TEXT PROVIDED:
Many of the people attending the event thought I was part of the entertainment and asked if I were doing caricatures or face painting.  My husband came by and we had lunch at Terra Fiamma.  It was fantastic, and you can see his review of it on TripAdvisor.

I decided to paint some of the architecture.  This is great way to force yourself, as an artist, to get the correct perspective as you can hear the comments of those passing by.  It’s always better to hear “Oh, I see she is painting the building”  rather than “What is the World is that?”

All painting is a very intimate encounter, but painting plein air is even more so. I do find it challenging to work in this manner and often have to do a lot more work on the painting back in the studio, but I love painting outside, even in a mall.

It is like being all by yourself with your subject while at the same time being in the middle of a crowd.  The major difference is once you set up the crowd has to walk around you.

This proved to be a serious problem when our the group was painting at Delray Beach Play House at Lake Ida Park East .  We were having our critique session, and suddenly, three busloads of school kids were having a picnic around us.  The kids were very good but it was still too much for us, so we had to call it quits that day.

Delray Marketplace is a good place to paint, and because of the 911 call, I got to talk with the manager of the complex, Amy Ferguson, who told me she wants to have our group back at another time.  It’s very nice that the businesses are so receptive to artists painting at their locations.


Plein Air Artists are often looking toward the past, in that they document the structures of a town before they are torn down; at Delray Marketplace, we were at the opening.

WHAT YOU HAVE TO DO: According to the text on plein air painting at Delray Marketplace, at which restaurant did the writer have lunch?

ENTRIES SUPPLIED:
Computed values

Compound & Symmetry & System & lab value & Functional & Remark & Result \\
\hline
CdI2-type vanadium ditelluride & - & spins alternating (0001) planes & - & HSE06+D3(BJ) & - & maximum local spin moment 1.822 μB \\
Cs2NaMnClF5 & I4mm & - & - & optB88-vdW & - & maximum local spin moment 3.570 μB \\
C10H12Br2CuN4O2 & #2 & - & - & HSE06+D3(BJ) & - & maximum local spin moment 0.638 μB \\
FePt6Au & P4/mmm & - & - & r²SCAN-L & - & maximum local spin moment 3.268 μB \\
calcium cobalt fluoride (CaCoF6) & #166 & - & - & HISS & doubtful: the run may have ended in a false, metastable or unconverged electronic or spin state & maximum local spin moment 2.893 μB \\
IrF4 (iridium tetrafluoride) & #43 & -0.5% biaxial strain in the (100) plane & - & r2SCAN & - & maximum local spin moment 0.697 μB; E_strain 0.310 meV/atom; direction-averaged in-plane stress σ_ip (positive for tension) -0.279 GPa \\
Pr2O2S (praseodymium oxysulfide) & #164 & +1.5% biaxial strain in the (11-20) plane & - & HSE06 & - & maximum local spin moment 1.892 μB \\
FeBiO3 & Pm-3m & - & FeBiO3 (perovskite, R3c): ordered moment 3.7 μB (for Fe, neutron diffraction) & HSE06 & not the ground state & maximum local spin moment 4.061 μB \\
calcite-type manganese(II) carbonate & - & +1% uniaxial strain along [0001] & unstrained MnCO3 (calcite, R-3c): ordered moment 5 μB (for Mn) & r2SCAN & - & maximum local spin moment 4.565 μB; E_strain 0.213 meV/atom; applied uniaxial stress (σ > 0 for tension) 0.907 GPa \\
BaMnO8Sb2 & #12 & spins 120° spiral & - & PBEsol & - & maximum local spin moment 2.647 μB; energy relative to the solution from a ferromagnetic initial guess -11.45 meV per Mn atom \\
manganese iridium oxide (Mn2IrO4) & #10 & - & - & HSE06 & - & maximum local spin moment 4.449 μB \\
KCdCrBr6 & P312 & -0.5% biaxial strain in the (0001) plane & - & LDA & - & maximum local spin moment 2.740 μB \\
cesium scandium manganese iodide (CsScMnI6) & #149 & - & - & PBEsol & - & maximum local spin moment 4.311 μB; magnetocrystalline anisotropy energy E_MCA (positive favors an easy axis) 0.006 meV/atom; magnetocrystalline anisotropy energy density (positive for an easy axis) 0.021 MJ/m³; orbital moment m_orb of the most strongly magnetic element 0.029 μB \\
barium iridium oxide (Ba3IrO6) & #12 & - & - & PBEsol0 & - & maximum local spin moment 1.709 μB \\
Sr2YFe3O9 & P-3m1 & - & - & HSE12s & - & maximum local spin moment 4.091 μB \\
CuV2O6 (copper metavanadate) & #2 & -1.6% biaxial strain in the (001) plane & unstrained CuV2O6 (triclinic, P-1): ordered moment 0.72 μB (for Cu, 0 K, powder neutron diffraction with NMR extrapolation) & PBEsol+SOC & - & maximum local spin moment 0.563 μB; largest magnitude of the atomic orbital moment μ_L 0.045 μB \\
PbHgO3 (space group R-3)
functional: r²SCAN
bulk modulus B: 110 GPa

ThFeCH (space group P4₂/mmc, tetragonal)
functional: r²SCAN
bulk modulus B: 146 GPa

Al₂Mo₄O₉ (space group P321, trigonal)
functional: r²SCAN+U
bulk modulus B: 207 GPa

Al₄Fe₃Rh (space group P4/mmm, tetragonal)
functional: r²SCAN
bulk modulus B: 148 GPa

Ni₂O₆RuSc (space group R3, rhombohedral)
functional: r²SCAN+U
bulk modulus B: 194 GPa

As₅Cd₂Th₇ (space group Cmmm, orthorhombic)
functional: r²SCAN
bulk modulus B: 93 GPa

CaCo₂P₂ (space group I4/mmm, tetragonal)
functional: r²SCAN
bulk modulus B: 99 GPa

Hf8CrB18 (space group R-3m)
functional: r²SCAN
bulk modulus B: 247 GPa

AlCdSbSe (space group Cc, monoclinic)
functional: r²SCAN+rVV10
bulk modulus B: 53 GPa

CrFeGd₂O₆ (space group P2₁/c, monoclinic)
functional: r²SCAN+U
bulk modulus B: 197 GPa

N-phase NaNbO₃
functional: r²SCAN
bulk modulus B: 119 GPa
experimental value: NaNbO3 (Pbcm): bulk modulus 157.5 GPa (298 K)

CoTi3Se6S2 (space group C2/m)
functional: r²SCAN+rVV10
bulk modulus B: 37 GPa

CaMn6SiO12 (space group I41/acd)
functional: r²SCAN+U
bulk modulus B: 181 GPa

Ba₇Mo₄O₂₄Tc₄ (space group P4̄3m, cubic)
functional: r²SCAN
bulk modulus B: 188 GPa

ordered In₀.₅Al₀.₅Bi (space group P2/m, monoclinic)
functional: r²SCAN+rVV10
bulk modulus B: 30 GPa

Fe₂O₅Tc (space group C2/c, monoclinic)
functional: r²SCAN+U
bulk modulus B: 221 GPa

Fe₂GeRu₃ (space group R3̄m, rhombohedral)
functional: r²SCAN
bulk modulus B: 219 GPa

As₄Mo₅ (space group I4/m, tetragonal)
functional: r²SCAN
bulk modulus B: 162 GPa

As₂Ba₂Zn (space group Ibam, orthorhombic)
functional: r²SCAN
bulk modulus B: 41 GPa

Mn₂₃W₆ (space group P1, triclinic)
functional: r²SCAN
bulk modulus B: 97 GPa

Fe₂Pd₃ (space group Cmcm, orthorhombic)
functional: r²SCAN
bulk modulus B: 172 GPa

Hf5Ni7Cu5Al3 (space group R3m)
functional: PBEsol
bulk modulus B: 168 GPa

O₄V₃ (space group C2/c, monoclinic)
functional: r²SCAN+U
bulk modulus B: 187 GPa

MoCoP2 (space group P63/mmc)
functional: r²SCAN
bulk modulus B: 221 GPa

KNa2VO4 [I-42m] / DFT-r2SCAN / electron effective mass: 2.38 electron masses
Al$_2$Se$_5$ [C2/m, no. 12], ultrathin sheet, 4 layers thick / rVV10 / electron affinity: 4.23 eV
Yb2NbAsO8 [I-4m2] / MGGAC / hole mass (harmonic mean over directions): 7.087 m_e
InGa3As4 [Pmm2] / HISS / computed widest gap near the Fermi level: 1.282 eV / computed gap between filled and empty levels: 1.282 eV; vs experimental value: In0.25Ga0.75As (alloy, F-43m): band gap = 1.18 eV (film, strained on GaAs, optical measurement)
HfVS$_2$Se$_2$ [Cm, no. 8] / PET-OMat-S (machine-learned potential) (remark: doubtful: it includes the strain energy of another functional's geometry) / formation energy: -1.05 eV per atom
(101) RuNi$_2$Al$_3$ surface [P4/mmm, no. 123], slab thickness = 11.2 Å / rMS-RPBEl (remark: doubtful: it includes the strain energy of another functional's geometry) / surface energy: 2.60 J/m²
Ba$_2$LaNbO$_6$ [C2/m, no. 12], O-site As (5-fold site), substitution level 1/24 / DFT-PBEsol / net spin moment of the cell: 1 μB / largest spin moment on one atom: 0.415 μB
(100) Ca$_2$Ag surface [I4/mcm, no. 140], slab thickness = 14.8 Å / DFT (LDA) / density of states within about 0.2 eV of the Fermi level: 0.781 states/eV per atom
W$_2$Mo$_5$CrN$_8$ [P3m1, no. 156], N-site P (site 2 of 8), 12.5% P substitution / DFT-PBEsol / density of states within about 0.4 eV of the Fermi level: 0.467 states/eV per atom
PuCl$_3$ (plutonium trichloride) [P6$_3$/m, no. 176], (0001) surface plane, slab thickness = 8.3 Å / MS0 / magnetic moment: 1.25 μB per atom
AgCd$_2$AlS$_4$ [I-42m, no. 121] / HSE03 / computed smallest direct gap: 2.295 eV
cubic barium zirconate / DFT-HSE06 / computed widest gap near the Fermi level: 4.567 eV / computed gap between filled and empty levels: 4.567 eV; vs experimental value: band gap = 5.3 eV (cubic perovskite)
GaAl$_2$PSb$_2$ [P3m1, no. 156], Al-site In (next to 4 Sb), substitution level 1/18 / DFT-r2SCAN / lattice constant a: 4.219 Å / lattice constant c: 10.33 Å / mean distance from the doped site to its 4 nearest neighbours: 2.753 Å / change in volume per atom: 0.733 %
(010) TmSeO$_3$Cl surface [Pnma, no. 62], slab thickness = 6.9 Å / DFT-HSE06 / computed band gap: 4.51 eV
Ca2PbBr6, neutral Br vacancy (next to 1 Ca and 2 Pb) in a sheet, 27-atom cell / GAM / computed widest gap near the Fermi level: 2.041 eV / computed gap between filled and empty levels: 0.505 eV
In5Ga3P4As4 [R3m], Si substituting for P (site 3 of 4), 1 in 12 / MACE-MPA-0+D3(BJ) (machine-learned potential) / substitution energy: 1.27 eV
Ni6V6O19Cl2 [P1], far pair / DFT-r2SCAN (remark: doubtful) / computed widest gap near the Fermi level: 0.955 eV / computed gap between filled and empty levels: 0.421 eV
(001) VGe$_2$O$_6$ surface [C2/c, no. 15], slab thickness = 5.2 Å / DFT-HSE06 / largest spin moment on one atom: 0.166 μB
Ca$_2$YAgSe$_4$ [P2/m, no. 10], Se-site As (next to 2 Ag, 3 Ca and 1 Y), substitution level 1/16 / DFT-HSE06 (remark: doubtful: the run may have ended in a false, metastable or unconverged electronic or spin state) / computed widest gap near the Fermi level: 0.804 eV / net spin moment of the cell: 0.500 μB / largest spin moment on one atom: 0.128 μB
wurtz-stannite copper zinc silicon sulfide, Zn-site Te, substitution level 1/4 / DFT-PBEsol / computed widest gap near the Fermi level: 0.686 eV / computed gap between filled and empty levels: 0.686 eV; vs experimental value: undoped Cu2ZnSiS4 (wurtz-stannite, Pmn21): band gap = 2.97 eV (300 K, indirect)
Rh$_{14}$CuAl [P4/mmm, no. 123], neutral Rh vacancy (site 5 of 5), 32 atoms/cell / DFT-PBEsol / density of states within about 0.4 eV of the Fermi level: 1.303 states/eV per atom
(11-20) Li$_3$CuCl$_4$ surface [R3m, no. 160], slab thickness = 3.8 Å / DFT-r2SCAN / surface energy: 0.22 J/m²
EuVO4 [I41/a], (001) surface, 5.7 Å film / DFT-HSE06 / magnetic moment: 1.00 μB per atom
(110) ZrNH surface [F-43m, no. 216], slab thickness = 3.5 Å / DFT-HSE06 / computed smallest direct gap: 3.901 eV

REPLY: Terra Fiamma